First Published: 1973
302 pages About the Book
Preview

About The Movie

When Kurt Vonnegut´s Breakfast of Champions finally made it to the screen in 1999 -- directed by Alan Rudolph and starring its producer, Bruce Willis -- it had been in some stage of development as a film for almost 25 years. Rudolph´s film was not a success in its brief and limited theatrical run, though it has resurfaced on home video.



Robert Altman was to have made the film, and he apparently intended to do it at some point after he finished Buffalo Bill and the Indians, with which he followed up his triumphant 1975 film Nashville. Both the Vonnegut novel and E.L. Doctorow´s Ragtime were on Altman´s schedule. In an interview he gave in 1976, the director even mentioned a cast -- Peter Falk as Dwayne Hoover, Sterling Hayden as Kilgore Trout and, improbably, a gender-bending Ruth Gordon as Eliot Rosewater. Vonnegut himself talked in interviews about how Altman would handle the book, and he was pleased with what he had seen of a freely adapted script. Buffalo Bill and the Indians was a failure, and Altman´s plans changed. Ragtime was made in 1981 by Milos Forman, an entirely different film from the one Altman envisioned. But the plan for Breakfast of Champions endured.

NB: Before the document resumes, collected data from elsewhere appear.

Relaxed structures: Cmcm Pd3Te2(010) on C2/c Lu2SiO5(11-1)

5 cells of Pd3Te2(010) on 2 of Lu2SiO5(11-1), with [001] along [1-10]; the film is strained by −1.8% and −4.2% in the plane and +4.0% along its normal. The learned potential PET-MAD placed the film on the substrate, for up to three pairs of terminations. DFT then relaxed up to 6 Å on each side of the interface, with the rest of the substrate held and the rest of the film rigid, and the same atoms of each slab alone.

The interface (64 Lu, 160 O, 60 Pd, 32 Si and 40 Te atoms), relaxed in r2SCAN+rVV10:
356
Lattice="7.7949 0 0 -0.3362 18.6255 0 0 0 50.4" pbc="T T F"
O 3.351 8.347 7.281
O 3.183 17.66 7.281
O 0.935 3.575 7.436
O 0.766 12.887 7.436
Lu 3.955 6.334 7.649
Lu 3.787 15.647 7.649
O 0.487 0.863 7.984
O 0.319 10.176 7.984
O 2.917 1.814 8.139
O 5.238 4.662 8.054
Lu 1.32 8.329 8.127
O 2.749 11.126 8.139
O 5.07 13.974 8.054
Lu 1.152 17.641 8.127
Si 1.365 2.218 8.194
Si 1.197 11.531 8.194
O 2.158 6.203 8.578
O 1.99 15.516 8.578
Lu 4.29 0.449 8.817
Lu 4.122 9.761 8.817
Lu 0.434 4.937 8.944
O 7.358 7.1 8.876
Lu 0.266 14.249 8.944
O 7.19 16.413 8.876
O 4.708 7.141 9.427
O 4.54 16.454 9.427
O 5.321 2.286 9.463
Si 5.157 3.9 9.468
O 5.153 11.598 9.463
Si 4.989 13.213 9.468
O 1.047 2.714 9.794
O 0.879 12.027 9.794
Si 6.204 7.616 9.911
O 2.409 8.711 9.901
Si 6.036 16.929 9.911
O 2.24 18.023 9.901
O 6.014 9.218 9.996
O 5.846 18.531 9.996
O 6.543 4.283 10.318
O 6.375 13.596 10.318
O 3.869 4.375 10.366
O 3.701 13.687 10.366
Lu 7.049 1.829 10.772
Lu 3.077 6.433 10.816
Lu 6.881 11.141 10.772
Lu 2.909 15.745 10.816
O 1.301 5.29 11.006
O 1.133 14.603 11.006
O 6.37 7.039 11.42
Si 2.051 9.252 11.41
O 6.202 16.352 11.42
Si 1.883 18.565 11.41
Lu 2.283 3.304 11.503
Lu 2.115 12.617 11.503
O 0.656 0.202 11.622
O 3.123 1.267 11.611
O 0.488 9.514 11.622
O 2.954 10.58 11.611
Lu 7.297 5.178 12.161
Lu 7.129 14.491 12.161
O 2.678 8.057 12.306
O 2.51 17.37 12.306
O 0.356 3.135 12.457
O 0.188 12.448 12.457
O 6.133 1.327 12.697
O 5.965 10.64 12.697
O 3.627 5.735 12.877
O 3.459 15.048 12.877
Lu 6.776 8.572 12.972
Lu 6.607 17.884 12.972
O 3.398 3.175 13.491
O 5.827 4.277 13.53
O 3.23 12.488 13.491
O 5.659 13.589 13.53
Lu 4.197 1.124 13.555
O 0.074 6.772 13.617
Lu 4.029 10.437 13.555
O -0.094 16.085 13.617
Si 4.251 4.528 13.768
Si 4.083 13.841 13.768
O 4.987 8.494 14.12
O 4.818 17.807 14.12
Lu 7.171 2.655 14.293
Lu 7.003 11.968 14.293
Lu 3.224 7.341 14.361
Lu 3.056 16.654 14.361
O 2.568 0.094 14.626
O 2.4 9.407 14.626
O 7.661 0.177 14.834
O 7.493 9.49 14.834
O 0.272 4.577 15.075
Si 0.128 6.194 15.133
O 0.103 13.89 15.075
Si -0.04 15.507 15.133
O 5.318 1.778 15.327
O 3.912 5.032 15.294
O 5.15 11.091 15.327
O 3.744 14.345 15.294
Si 1.307 0.616 15.488
O 1.164 2.233 15.546
Si 1.139 9.928 15.488
O 0.996 11.546 15.546
O 1.569 6.633 15.787
O 1.401 15.946 15.787
O 6.662 6.716 15.995
O 6.494 16.029 15.995
Lu 2.059 4.154 16.328
Lu 5.838 8.781 16.26
Lu 1.891 13.467 16.328
Lu 5.669 18.094 16.26
O 4.075 7.629 16.501
O 3.907 16.942 16.501
Si 4.979 2.282 16.853
Si 4.811 11.594 16.853
O 1.362 0.038 17.005
O 1.194 9.351 17.005
O 3.403 2.534 17.091
O 5.832 3.635 17.13
Lu 5.033 5.686 17.067
O 3.235 11.846 17.091
O 5.664 12.948 17.13
Lu 4.865 14.999 17.067
Lu 2.286 7.551 17.649
Lu 2.118 16.864 17.649
O 5.603 1.075 17.744
O 5.435 10.387 17.744
O 3.097 5.482 17.924
O 2.929 14.795 17.924
O 1.102 3.691 18.162
O 0.934 13.003 18.162
O 6.391 8.098 18.342
O 6.223 17.411 18.342
Lu 1.913 1.622 18.437
Lu 1.744 10.935 18.437
Lu 6.961 3.487 19.019
O 6.162 5.538 18.956
O 0.796 6.64 18.995
Lu 6.793 12.8 19.019
O 5.994 14.851 18.956
O 0.627 15.952 18.995
O 2.837 9.135 19.081
O 2.669 18.448 19.081
Si 7.014 6.891 19.233
Si 6.846 16.204 19.233
O 0.123 1.544 19.585
O -0.045 10.857 19.585
Lu 6.156 0.392 19.826
Lu 2.14 5.019 19.757
Lu 5.988 9.704 19.826
Lu 1.972 14.331 19.757
O 5.332 2.457 20.091
O 5.163 11.77 20.091
O 2.63 2.54 20.299
O 2.462 11.853 20.299
O 3.035 6.94 20.54
O 2.867 16.253 20.54
Si 2.892 8.557 20.598
Si 2.724 17.87 20.598
O 0.287 4.141 20.791
O 6.676 7.395 20.759
O 0.119 13.454 20.791
O 6.508 16.708 20.759
Si 4.071 2.979 20.953
O 3.927 4.596 21.011
Si 3.903 12.291 20.953
O 3.759 13.909 21.011
O 4.333 8.996 21.252
O 4.165 18.309 21.252
O 1.631 9.079 21.46
O 1.463 18.392 21.46
Lu 0.974 1.832 21.725
Lu 0.806 11.145 21.725
Lu 4.822 6.518 21.793
Lu 4.654 15.83 21.793
O 7.007 0.679 21.966
O 6.839 9.992 21.966
Si -0.052 4.645 22.317
Si -0.22 13.957 22.317
O 4.125 2.401 22.469
Lu 0.002 8.049 22.531
O 3.957 11.714 22.469
Lu -0.166 17.362 22.531
O 6.167 4.897 22.556
O 0.801 5.998 22.595
O 5.999 14.209 22.556
O 0.633 15.311 22.595
Lu 5.218 0.601 23.114
Lu 5.05 9.914 23.114
O 0.571 3.438 23.209
O 0.403 12.751 23.209
O 5.854 7.839 23.406
O 5.692 17.161 23.391
O 3.898 6.016 23.648
O 3.681 15.36 23.625
O 1.358 10.451 23.738
O 1.512 1.139 23.779
Lu 4.736 3.989 23.943
Lu 4.509 13.305 23.868
Lu 1.94 5.825 24.445
O 1.162 7.883 24.406
O 3.389 18.299 24.43
O 3.556 9.026 24.48
O 5.603 11.529 24.525
Lu 1.744 15.159 24.516
O 0.94 17.218 24.451
O 5.76 2.148 24.591
Si 1.975 9.261 24.645
Si 1.823 18.564 24.653
O 2.685 13.189 25.019
O 2.9 3.856 25.056
Lu 4.72 16.662 25.237
Lu 1.104 2.744 25.267
Lu 4.917 7.433 25.336
Lu 0.902 12.03 25.257
O 0.328 4.817 25.558
O 0.148 14.112 25.596
O 5.245 14.154 25.74
O 5.964 9.33 25.85
O 5.457 4.869 25.891
Si 5.644 10.915 26.028
Si 5.819 1.591 26.121
O 1.521 9.851 26.118
O 5.594 18.596 26.098
O 1.839 0.465 26.171
O 3.025 6.333 26.229
O 2.945 15.722 26.279
O 6.466 16.231 26.441
Si 6.925 5.311 26.545
Si 6.667 14.62 26.462
O 6.75 6.931 26.597
O 7.3 2.028 26.698
O 7.039 11.432 26.728
O 4.307 11.312 26.858
O 4.576 2.177 26.992
Lu 3.505 13.458 27.015
Lu 3.639 4.273 27.09
Lu -0.238 18.043 27.168
Lu 7.629 8.865 27.25
O 3.928 8.364 27.433
O 1.838 12.231 27.441
O 2.047 2.973 27.533
Si 2.894 7.124 27.676
Si 2.482 16.165 27.841
O 0.913 16.467 27.835
Lu 2.972 0.895 27.947
Lu 2.643 10.131 27.91
O 6.692 13.963 27.94
O 7.203 4.595 27.983
O 1.5 7.838 27.986
O 3.307 17.52 28.192
Lu 0.082 12.235 28.52
Lu 0.308 2.669 28.554
O 2.935 14.794 28.616
O 1.01 0.694 28.685
O 3.321 5.904 28.658
O 0.631 10.235 28.784
Te 5.612 0.622 29.754
Te 5.564 4.301 29.788
Te 5.681 8.34 29.794
Te 4.856 11.945 29.84
Te 5.9 15.572 29.774
Pd 3.634 6.825 30.755
Pd 3.826 14.231 30.825
Pd 3.993 2.399 30.932
Pd 4.006 17.171 30.916
Pd 3.895 9.81 31.038
Pd 6.828 10.45 31.016
Pd 6.829 17.607 31.138
Pd 6.83 2.467 31.21
Pd 6.471 6.305 31.248
Pd 6.606 13.454 31.213
Te 3.272 4.556 32.19
Pd 1.433 13.598 32.466
Pd 1.621 2.437 32.556
Pd 1.4 6.414 32.588
Pd 1.508 10.122 32.636
Te 7.328 8.325 32.725
Pd 1.364 17.76 32.651
Te 7.405 15.589 32.787
Te 3.104 15.69 32.895
Te 7.455 4.443 32.988
Te 3.418 8.089 33.049
Te 3.407 11.919 33.014
Te 3.679 0.809 33.14
Te 7.423 0.75 33.214
Te 7.283 11.903 33.255
Pd 5.34 9.959 33.588
Pd 5.215 14.151 33.629
Pd 5.214 17.291 33.568
Pd 5.234 3.022 33.651
Pd 5.131 5.842 33.662
Pd 2.778 13.72 35.114
Pd 2.952 2.543 35.188
Pd 0.139 2.585 35.208
Pd 0.028 6.323 35.179
Pd 2.855 6.365 35.206
Pd 0.003 9.956 35.224
Pd 2.852 10.127 35.206
Pd -0.061 13.784 35.193
Pd -0.141 17.44 35.217
Pd 2.704 17.556 35.172
Te 5.445 2.591 36.248
Te 5.378 6.316 36.248
Te 5.311 10.041 36.248
Te 5.244 13.766 36.248
Te 5.176 17.491 36.248
Te 1.58 0.725 36.519
Te 1.513 4.45 36.519
Te 1.446 8.175 36.519
Te 1.379 11.9 36.519
Te 1.311 15.626 36.519
Pd 4.049 0.709 37.553
Pd 6.903 0.749 37.552
Pd 3.982 4.434 37.553
Pd 6.836 4.474 37.552
Pd 3.914 8.159 37.553
Pd 6.769 8.2 37.552
Pd 3.847 11.884 37.553
Pd 6.702 11.925 37.552
Pd 3.78 15.609 37.553
Pd 6.635 15.65 37.552
Pd 1.58 0.723 39.138
Pd 1.513 4.448 39.138
Pd 1.445 8.173 39.138
Pd 1.378 11.898 39.138
Pd 1.311 15.623 39.138
Te 3.534 2.581 39.836
Te 7.356 2.593 39.835
Te 3.467 6.306 39.836
Te 7.289 6.319 39.835
Te 3.4 10.031 39.836
Te 7.221 10.044 39.835
Te 3.332 13.756 39.836
Te 7.154 13.769 39.835
Te 3.265 17.482 39.836
Te 7.087 17.494 39.835
Pd 5.477 0.725 40.059
Pd 5.41 4.45 40.059
Pd 5.343 8.175 40.059
Pd 5.275 11.9 40.059
Pd 5.208 15.625 40.059
Pd 0.22 0.728 41.667
Pd 2.952 0.721 41.668
Pd 2.885 4.446 41.668
Pd 0.153 4.454 41.667
Pd 0.086 8.179 41.667
Pd 2.818 8.171 41.668
Pd 0.019 11.904 41.667
Pd 2.75 11.896 41.668
Pd -0.049 15.629 41.667
Pd 2.683 15.621 41.668
Te 1.55 2.589 43.126
Te 1.482 6.314 43.126
Te 1.415 10.039 43.126
Te 1.348 13.764 43.126
Te 1.281 17.489 43.126

The strained slab of Cmcm Pd3Te2(010) alone (60 Pd and 40 Te atoms), relaxed in r2SCAN+rVV10:
100
Lattice="7.7949 0 0 -0.3362 18.6255 0 0 0 26.88" pbc="T T F"
Te 5.511 0.73 6.694
Te 5.247 4.463 6.694
Te 5.506 8.173 6.688
Te 5.1 11.87 6.691
Te 5.253 15.604 6.696
Pd 4.049 2.527 8.121
Pd 6.786 2.662 8.129
Pd 6.731 6.21 8.122
Pd 3.99 6.44 8.122
Pd 3.925 9.895 8.125
Pd 6.663 10.145 8.123
Pd 6.587 13.65 8.124
Pd 3.848 13.806 8.123
Pd 3.795 17.486 8.128
Pd 6.532 17.487 8.121
Pd 1.536 2.549 9.648
Pd 1.452 6.339 9.623
Pd 1.338 13.724 9.628
Pd 1.244 17.515 9.643
Pd 1.389 10.021 9.657
Te 3.378 4.47 9.855
Te 7.295 8.167 9.871
Te 3.28 11.876 9.885
Te 7.199 15.587 9.897
Te 3.498 0.712 10.012
Te 7.416 0.731 9.953
Te 7.401 4.436 10.037
Te 3.181 15.638 9.978
Te 3.349 8.171 10.094
Te 7.237 11.891 10.069
Pd 5.405 2.643 10.688
Pd 5.359 6.252 10.689
Pd 5.294 10.034 10.691
Pd 5.212 13.8 10.687
Pd 5.175 17.417 10.687
Pd 0.122 2.55 12.254
Pd 2.936 2.606 12.259
Pd 0.047 6.302 12.25
Pd 2.862 6.321 12.253
Pd -0.02 10.003 12.26
Pd 2.796 10.069 12.261
Pd -0.079 13.746 12.251
Pd 2.735 13.774 12.253
Pd -0.157 17.47 12.256
Pd 2.656 17.511 12.255
Te 5.422 2.588 13.299
Te 5.355 6.313 13.299
Te 5.288 10.038 13.299
Te 5.221 13.764 13.299
Te 5.153 17.489 13.299
Te 1.557 0.723 13.571
Te 1.49 4.448 13.571
Te 1.423 8.173 13.571
Te 1.355 11.898 13.571
Te 1.288 15.623 13.571
Pd 4.026 0.706 14.604
Pd 6.88 0.747 14.604
Pd 3.958 4.431 14.604
Pd 6.813 4.472 14.604
Pd 3.891 8.156 14.604
Pd 6.746 8.197 14.604
Pd 3.824 11.882 14.604
Pd 6.678 11.922 14.604
Pd 3.757 15.607 14.604
Pd 6.611 15.647 14.604
Pd 1.557 0.72 16.189
Pd 1.489 4.445 16.189
Pd 1.422 8.17 16.189
Pd 1.355 11.895 16.189
Pd 1.288 15.62 16.189
Te 3.511 2.578 16.887
Te 7.333 2.591 16.887
Te 3.444 6.303 16.887
Te 7.265 6.316 16.887
Te 3.376 10.029 16.887
Te 7.198 10.041 16.887
Te 3.309 13.754 16.887
Te 7.131 13.766 16.887
Te 3.242 17.479 16.887
Te 7.064 17.491 16.887
Pd 5.454 0.722 17.11
Pd 5.386 4.447 17.11
Pd 5.319 8.172 17.11
Pd 5.252 11.898 17.11
Pd 5.185 15.623 17.11
Pd 0.197 0.726 18.719
Pd 2.929 0.718 18.719
Pd 2.862 4.443 18.719
Pd 0.13 4.451 18.719
Pd 0.063 8.176 18.719
Pd 2.794 8.168 18.719
Pd -0.005 11.901 18.719
Pd 2.727 11.893 18.719
Pd -0.072 15.626 18.719
Pd 2.66 15.619 18.719
Te 1.527 2.586 20.177
Te 1.459 6.311 20.177
Te 1.392 10.037 20.177
Te 1.325 13.762 20.177
Te 1.258 17.487 20.177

The project remained on the back burner until Bruce Willis became interested in the early 1990s. The film finally came together under the direction of Rudolph, who had drafted the screenplay when he was Altman´s protegé in the 1970s and is now a respected independent director himself (Choose Me, Afterglow). Bruce Willis plays Dwayne Hoover, with Albert Finney as Kilgore Trout, and the cast includes Nick Nolte and Barbara Hershey. The film stumbles on a tricky matter that most diminishes other Vonnegut film adaptations. The manic craziness of the book is recreated, but the film fails to find a cinematic equivalent of the galvanic sensibility on the page that knits Vonnegut´s vision.